## Problem description
Answer with the exact lines of the following material from the one containing "LiSr2AuO4 (P4/mmm), +2%" through the one containing "orthorhombic IrTi2WO8 (Cmm2, No.", both end lines included.

## Records for this task
+-------+
Calculated properties

tetragonal Ag4Mg2Eu (I4/mmm, No. 139) by HSE → computed band gap 0.00 eV
Y3InS6 (Cmc21) by HSE → computed band gap 3.11 eV
Sc3Ga2Al3P8 (Cmm2) by PBEsol0 → computed lowest direct bandgap 2.318 eV
orthorhombic SnIr (Cmcm, No. 63) by RPA@r²SCAN → formation enthalpy -0.29 eV/atom
trigonal Mo4Hf5 (P-3m1, No. 164) by TM → computed band gap 0.00 eV
triclinic ordered ZnAs0.75P1.25 (P1, No. 1) by revM06 → computed band gap 3.32 eV
orthorhombic Co5W (Cmmm, No. 65) by TM → V/N 11.1 Å3/atom
hexagonal tantalum disilicide, uniaxial strain ∥ [11-20]: +1% by AM05 → V/N 14.3 Å3/atom; vs expt.: unstrained TaSi2 (P6422): volume 14.47 Å³/atom (diffraction)
rhombohedral Al2Ga4PSb5 (R3, No. 146), biaxially strained by -3% in the (10-10) plane by r²SCAN → V/N 26.4 Å3/atom
MgAgAs-type PtTiGe by PBEsol+DMFT → largest local d moment surviving at long times in the paramagnet 0.000 Bohr magnetons, largest equal-time local magnetic moment of any d shell 1.572 Bohr magnetons
UNi4Sn (F-43m) by MACE-MPA-0 (machine-learned potential) (remark: without LO-TO splitting) → highest-frequency Γ mode without LO–TO splitting 291 cm-1
C12H12N2Se2 (P-1), at 3 GPa by LDA → V/N 8.6 Å3/atom
orthorhombic copper molybdate (CuMoO4) (Cmcm, No. 63), uniaxial [100] strain of +2.4%, laterally clamped by HSE → magnetic moment per atom 0.17 Bohr magnetons per atom
monoclinic BaCF (C2/m, No. 12) by HSE → computed lowest direct bandgap 4.814 eV
stannite ZnCu2SiTe4, biaxially strained by -1.5% in the (110) plane by GGA-PBEsol → strain energy 4.103 meV per atom, ⟨σ∥⟩ (tension positive) -1.644 GPa
cubic PbCo2Nb (Fm-3m, No. 225) by r²SCAN (remark: doubtful: two programs disagree under PBEsol) → imaginary part of the refractive index at 193 nm 2.364
lead iodide (PbI2), freestanding sheet, in-plane εxx = εyy = +1% by GGA-PBEsol → directional harmonic mean hole mass ⟨1/mh*⟩⁻¹ 1.201 m₀, strain energy 0.659 meV per atom, avg. in-plane σ2D (tension > 0) 0.181 N/m
orthorhombic CoMo (Pmma, No. 51) by r²SCAN → V/N 12.6 Å3/atom
trigonal Sn2SrTe3 (P-3m1, No. 164) by GGA-PBEsol → wavenumber of the lowest-lying optical phonon at the Brillouin zone centre (negative if imaginary) 49.88 cm-1
bilayer Ruddlesden–Popper Co2La3O7 by r²SCAN+rVV10 (remark: doubtful) → magnetic moment per atom 0.08 Bohr magnetons per atom
monoclinic InAl2Cu4BS8 (C2, No. 5), biaxially strained by +1% in the (001) plane by GGA-PBEsol → computed band gap 1.27 eV
hexagonal Nb3Se4 (P63/m, No. 176) by vdW-DF-cx → density of states within about 0.4 eV of the Fermi energy 0.438 states/eV per atom
orthorhombic Ru5PdGe3 (Amm2, No. 38) by GGA-PBEsol → formation enthalpy -0.02 eV/atom
monoclinic C3H6Se (P21/c, No. 14) by HSE06+D3(BJ) (remark: doubtful: it includes the strain energy of another functional's geometry) → formation enthalpy -0.09 eV/atom
Ti2MoSeTe5 (Cm) by r²SCAN+rVV10 → V/N 26.0 Å3/atom
LiSr2AuO4 (P4/mmm), +2% biaxial strain in the (001) plane by HSE → lattice strain Δd/d0 of the (001) planes -0.668 %
orthorhombic IrTi2WO8 (Cmm2, No. 35) by r²SCAN → V/N 10.8 Å3/atom
hexagonal Co7Fe2 (P-62m, No. 189) by GGA-PBEsol → computed band gap 0.00 eV
hexagonal RhBa3C3N3 (P63/m, No. 176) by LDA → computed band gap 0.61 eV
matlockite-type gadolinium oxychloride, uniaxial strain ∥ [001]: +1.5% by HSE → magnetic moment per atom 2.33 Bohr magnetons per atom
tetragonal dichromium nitride (Cr2N) (I41/amd, No. 141) by GGA-PBEsol → computed band gap 0.00 eV; vs expt.: Cr2N (P-31m): band gap 0 eV (metallic, no gap)
monoclinic Sn5Se2I6 (C2/m, No. 12), with the lattice vectors of Pb5Se2I6 by r²SCAN+rVV10 → computed band gap 1.47 eV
+-------+
## Exercise solution
LiSr2AuO4 (P4/mmm), +2% biaxial strain in the (001) plane by HSE → lattice strain Δd/d0 of the (001) planes -0.668 %
orthorhombic IrTi2WO8 (Cmm2, No. 35) by r²SCAN → V/N 10.8 Å3/atom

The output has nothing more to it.